Fluffy white angel cake

1H 5M

This sponge cake is known as the food of the angels for it’s airy-light taste and texture. You’ll definitely be sneaking this as a midnight snack!

Note: in addition to the 35 minutes preparation time listed above, you will also need to set aside time for cooling. 




 Preheat oven to 180°C. Sift flour and ½ cup of the caster sugar twice into a medium bowl. Set aside. 


Put eggwhites and cream of tartar in the bowl of an electric mixer and whisk on high, using whisk attachment, until soft peaks form. Add remaining caster sugar, 2 tablespoons at a time, beating well after each addition. Add vanilla and beat until thick and glossy.


Sift over reserved flour mixture and gently fold through until well combined; do not over-mix or eggs will deflate. Spoon meringue into a 16-cup angel food cake tin (see Cook’s Tips). Run a knife through meringue to release air bubbles. Smooth top with the back of a wet spoon. Bake for 30 minutes or until cake is golden and springs back when touched. 


Invert cake tin onto its feet and cool completely. (If the tin does not have feet, invert pan over the neck of a bottle to cool.) When cake is cool, loosen the edge of the cake and twist middle funnel to remove from pan.

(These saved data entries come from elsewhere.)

Computed values

At the a search for surface states (r2SCAN) level, Cu2InAlSe4 (I-4) (remark: may differ on a face or cut of like energy) shows a computed intrusion of empty surface bands into the bulk gap of 0.00 eV, a computed energy by which filled surface states extend into the bandgap of 0.00 eV and a computed portion of the bandgap spanned by surface states of 0.00 eV.
According to r2SCAN+rVV10, Tl2ZnCl8 (C2/m) has a compression modulus of 18 GPa.
According to DFT-r2SCAN, the (30$\bar{3}$1) surface of ε-NiIn (no spin) has a surface energy per unit area of 1.36 J/m2.
According to DFT-r2SCAN, the (31$\bar{2}$) surface of Hf$_2$Ti$_3$C$_4$ (C2/m) has a surface energy per unit area of 1.92 J/m2.
At the DFT-r2SCAN level, the (100) surface of Li$_4$Ge$_5$O$_{12}$ (P$\bar{1}$) shows a surface energy per unit area of 1.19 J/m2.
According to r2SCAN+rVV10, Mg$_4$CoIn$_7$Sn$_4$As$_{16}$ (I$\bar{4}$) has an enthalpy of formation of -0.32 eV/atom.
At the DFT-r2SCAN level, the (102) surface of RaNb2O6 (P21/c) shows a surface energy per unit area of 0.90 J/m2.
According to DFT-r2SCAN, Y2TeSe (R3m) has a modulus of rigidity of 36 GPa and a Young's modulus E of 93 GPa.
At the DFT-r2SCAN level, Hg$_3$ZnS$_4$ (P$\bar{4}$3m) shows an ion-clamped dielectric constant (r²SCAN) of 8.70.
According to DFT-HSE06, Sn$_2$GeO$_6$ (P4$_2$/mnm) has a computed energy gap of 2.94 eV.
At the an optimally tuned hybrid (PBE-based) level, scheelite-type scandium vanadate (I4$_1$/a) shows a computed difference between the minimum direct gap and the fundamental gap with the optimally tuned hybrid functional of 0.00 eV, a tuned fraction of short-range exact exchange of 19.6 % and a Wannier function spread (tuning orbital) of 1.10 Å².
According to DFT-r2SCAN, Ti$_6$C$_5$ (C2/m) has a density ρ of 4.75 g/cc, a cohesion energy of 6.95 eV/atom and a total density of states (TDOS) at E$_F$ of 0.332 per eV per atom.
According to DFT-r2SCAN, AcSc$_{11}$Al$_{12}$N$_{24}$ (Pm) has a total magnetic moment per atom of 0.00 μ_B/atom.
According to DFT-r2SCAN, orthorhombic SmFe2Al (Pmma) has an enthalpy of formation of -0.21 eV/atom.
According to DFT-r2SCAN, NaSnF$_5$ (C2/c) has an enthalpy of formation of -2.83 eV/atom.
According to DFT-r2SCAN, the (130) surface of CaLa$_8$Ir$_4$ (I4/m) (remark: perhaps lowered by a distortion) has a surface energy per unit area of 0.64 J/m2.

Put cream and 2 Tbsp of the icing sugar in the bowl of an electric mixer and whisk on high, using whisk attachment, until soft peaks form. Cut cake horizontally through the centre to make 2 layers. Put base layer on a cake stand. Spread with ½ cup of the cream. Top with remaining cake layer and spread remaining cream over top and around the side. Top with blueberries and dust with remaining icing sugar to serve.

Cook’s tip

  • Angel food cake tins are tall, round funnel tins with little feet for inverting. They are available from kitchen stores for about $25-$30, but once you’ve made this cake, you can also use the tin for chiffon cake recipes. 
  • Do not grease or flour the angel food cake tin. When the tin is inverted and sits on its feet or over a bottle, gravity causes the cake to ease away slowly from the side of the tin. If the cake does stick, just gently run a knife around the edge and the cake will fall away easily.